This is a set of scripts the installs Snowplow analytics on the Google Cloud Platform. It supports various configuration parameters.
Based on: https://www.simoahava.com/analytics/install-snowplow-on-the-google-cloud-platform/ Building upon the great work by the Snowplow team: https://snowplowanalytics.com/
Clone this repository, and open a bash shell (tested on Mac and Ubuntu Linus)
Then, edit the 0_set_environment.sh
file. This contains all the naming conventions etc.
The following scripts can be run in order.
BUT!! it will probably not work completely. Or you might not need all functionality. Currently, these scripts are not interactive, and just execute a lot of chunks in 1 go.
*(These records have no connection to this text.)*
| Crystal | Space group | Case | Method | Remark | Result |
|---|---|---|---|---|---|
| Li2OsCl6 | R-3 | sheet, 1 layer | LDA | - | work function φ 6.4 eV |
| Ga4N3P | Pmn21 | neutral N vacancy (site 2 of 2), 32-atom cell | r2SCAN | - | mean outward relaxation of the nearest neighbours around the defect -0.016 angstrom; maximum atomic displacement in the host lattice 0.267 angstrom |
| ZrRb₂Cl₄Br₂ (101) | I4/m, tetragonal | 6.0 Å thick | PBEsol | - | conduction band minimum below the vacuum level 3.4 eV |
| AlFeRuTi | F-43m, cubic | - | MACE-MPA-0 (machine-learned potential) | - | longitudinal sound velocity v_l (polycrystalline) 6.970 km s⁻¹; aggregate shear-wave velocity V_S 3.978 km s⁻¹; Θ_D (elastic) 554.0 K |
| Zn₂GeTe₄ | I-42m, tetragonal | - | r2SCAN | - | theoretical largest E_g near the Fermi energy 0.814 eV; theoretical energy of the lowest unoccupied state relative to the highest occupied state 0.814 eV |
| SnAlPt₅ | P4/mmm, tetragonal | neutral antisite tin on the platinum sublattice (12-fold site), 28-atom supercell | r2SCAN+SOC | - | density of states N(E) averaged over approximately E_F ± 0.4 eV 0.262 states/eV per atom |
| HfZr3O8 | C222 | Y substituting for Zr (site 1 of 2), 1 in 12 | HSE03 | doubtful: the run may have ended in a false, metastable or unconverged electronic or spin state | theoretical largest E_g near the Fermi energy 5.152 eV; theoretical energy of the lowest unoccupied state relative to the highest occupied state 0.000 eV; highest spin magnetic moment among all atomic sites 0.156 μ_B |
| AuNi (001) | P4/nmm, tetragonal | 6.9 Å thick | PBEsol+DMFT | - | long-time d-shell moment in the paramagnet (maximum over sites) 0.439 μ_B; largest instantaneous d-shell magnetic moment 1.028 μ_B; m*/m_band 2.832 |
| Rb5H3Cl2 | C2/m | neutral Rb vacancy (12-fold site), 30-atom cell | DD-r2SCANH | - | theoretical largest E_g near the Fermi energy 4.299 eV; total spin magnetic moment of the cell 1 μ_B; highest spin magnetic moment among all atomic sites 0.442 μ_B |
| Pu2O2S | P-3m1 | neutral S vacancy, 30-atom cell, from the pure elements | PBEsol | - | defect formation energy 4.1 eV |
| VCoGe | Pnma | (010) surface, 5.5 Å film | r2SCAN+rVV10 | doubtful | magnetization M 0.7 μB/atom |
| Mo₂VC₂ (11-20) | R-3m, rhombohedral | 8.9 Å thick | r2SCAN | - | γ_surf 3.0 J/m2 |
| Ni₃Ti₃Ge₂Si | P-62m, hexagonal | neutral germanium vacancy defect, 27-atom supercell | r2SCAN | - | mean outward relaxation of the nearest neighbours around the defect -0.116 angstrom; maximum atomic displacement in the host lattice 0.221 angstrom |
| Zn₂Ta | P6₃/mmc, hexagonal | gallium dopant on a zinc site (6-fold site), x_Ga = 12.5% | BLYP | - | density of states N(E) averaged over approximately E_F ± 0.4 eV 0.417 states/eV per atom |
| BiAgBa | P4/nmm, tetragonal | - | HISS+SOC | doubtful: the gap is so narrow that the bands may be crossed or inverted | theoretical E_g (direct) 0.065 eV |
| Al₃PtLa₂ | R-3m, rhombohedral | - | SCAN | - | density of states N(E) averaged over approximately E_F ± 0.4 eV 0.539 states/eV per atom |
| InGa4AlAs3N3 | P1 | - | r2SCAN | - | mass per unit volume 5.649 g/cm^3; average distance from each atom to its closest neighbor 2.100 angstrom; unit cell dimension a 5.850 angstrom; b-axis length 6.270 angstrom; unit-cell edge length c 6.281 angstrom; average distance from N to its 4 nearest neighbors 2.027 angstrom |
| GaCo₄Sc₅ | P4/mmm, tetragonal | - | PET-OMat-S (machine-learned potential) | - | lowest zone-center optical phonon frequency (negative if imaginary) 61.04 1/cm |
| InRh₂Fe (110) | Fm-3m, cubic | 4.4 Å thick | PBEsol+DMFT | - | long-time d-shell moment in the paramagnet (maximum over sites) 2.945 μ_B; largest instantaneous d-shell magnetic moment 3.080 μ_B |
| SnGe11 | C222 | neutral Sn-on-Ge antisite (site 5 of 5), 24-atom cell, Sn-rich | r2SCAN | - | defect formation energy 0.3 eV |
| HfNiGe | Pnma | (100) surface, 12.9 Å film | r2SCAN | - | γ_surf 2.4 J/m2 |
| Nb₂Ta₂Ti | C2/m, monoclinic | - | HSE06 | - | theoretical energy band gap 0.0 eV |
| HfCa₂O₄ (100) | Pbam, orthorhombic | 5.7 Å thick | mTASK | - | theoretical E_g (direct) 3.983 eV |
| Ga₆PdPtBa₂ (11-20) | R-3m, rhombohedral | 13.1 Å thick | PBEsol | - | work function φ 3.7 eV |
| ordered Sn₀.₂Ge₀.₄Si₀.₄ | Imm2, orthorhombic | neutral tin vacancy defect (site 1 of 2), 30-atom supercell, elemental reference states | HSE06 | doubtful: it includes the strain energy of another functional's geometry | defect formation energy 3.1 eV |
| Mo₂TaSi₆ | C222, orthorhombic | neutral silicon vacancy defect (next to 2 Mo, 5 Si and 3 Ta), 36-atom supercell | r2SCAN | - | mean outward relaxation of the nearest neighbours around the defect -0.036 angstrom; maximum atomic displacement in the host lattice 0.133 angstrom |
| Pb4O2SBr2 | C2/m | (010) surface, 8.1 Å film | r2SCAN | - | γ_surf 0.4 J/m2 |
| BiSnSe | P3m1, trigonal | freestanding sheet, 2-layer | r2SCAN+rVV10 | doubtful | work function φ 3.5 eV |
| ordered K₀.₄Li₀.₆Br (010) | C2/m, monoclinic | 6.3 Å thick | PBEsol | - | conduction band minimum below the vacuum level 1.9 eV |
| In6Ga2As4Sb3P | Fmm2 | - | PBEsol | - | E_mix (ref. In₃GaAs₂Sb₂ and In₃GaAs₂P₂, both Pmm2) 3.205 meV atom⁻¹ |
| GaSc₃O₆ | Cmc2₁, orthorhombic | neutral oxygen vacancy defect (site 3 of 4), 40-atom supercell | HSE06 | - | theoretical largest E_g near the Fermi energy 3.595 eV; theoretical energy of the lowest unoccupied state relative to the highest occupied state 1.873 eV |
| NaBeP | P-6m2 | Au substituting for Be, 1 in 12 | r2SCAN | - | unit cell dimension a 3.699 angstrom; unit-cell edge length c 4.469 angstrom; doped-site bond distance d_avg, averaged over the 3 nearest neighbours 2.368 angstrom; ΔV/V (per-atom volumes) 2.230 % |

Best results are obtained by actually reading the scripts (always a good idea) and decide which bits you need.
1_init_gcloud.sh
2_create_pubsub_topics.sh
3_prepare_files_and_storage.sh
4_spin_up_collector.sh
4b_load_balance_collector.sh
5_spin_up_etl.sh
Consider it a recipe, not a meal.
A solid understanding of shell-scripting, cutting-pasting, and KNOWING what you're doing. This is not a polished product. It works for me (most of the time ;-))
You will need:
The latest gcloud
command-line tools, obviously.
You have set up a GCP project with billing enabled. Also, make sure you have the needed services in this project enabled.
You also need a service account, and a credentials.json
somewhere, so the project can be set up using this credentials.
If you want to contribute to this project, please contact me. There's a lot that can be improved and added. If you find bugs or if you want improvements: Thank you! Raise an issue and I will look at it, and fix it if I can.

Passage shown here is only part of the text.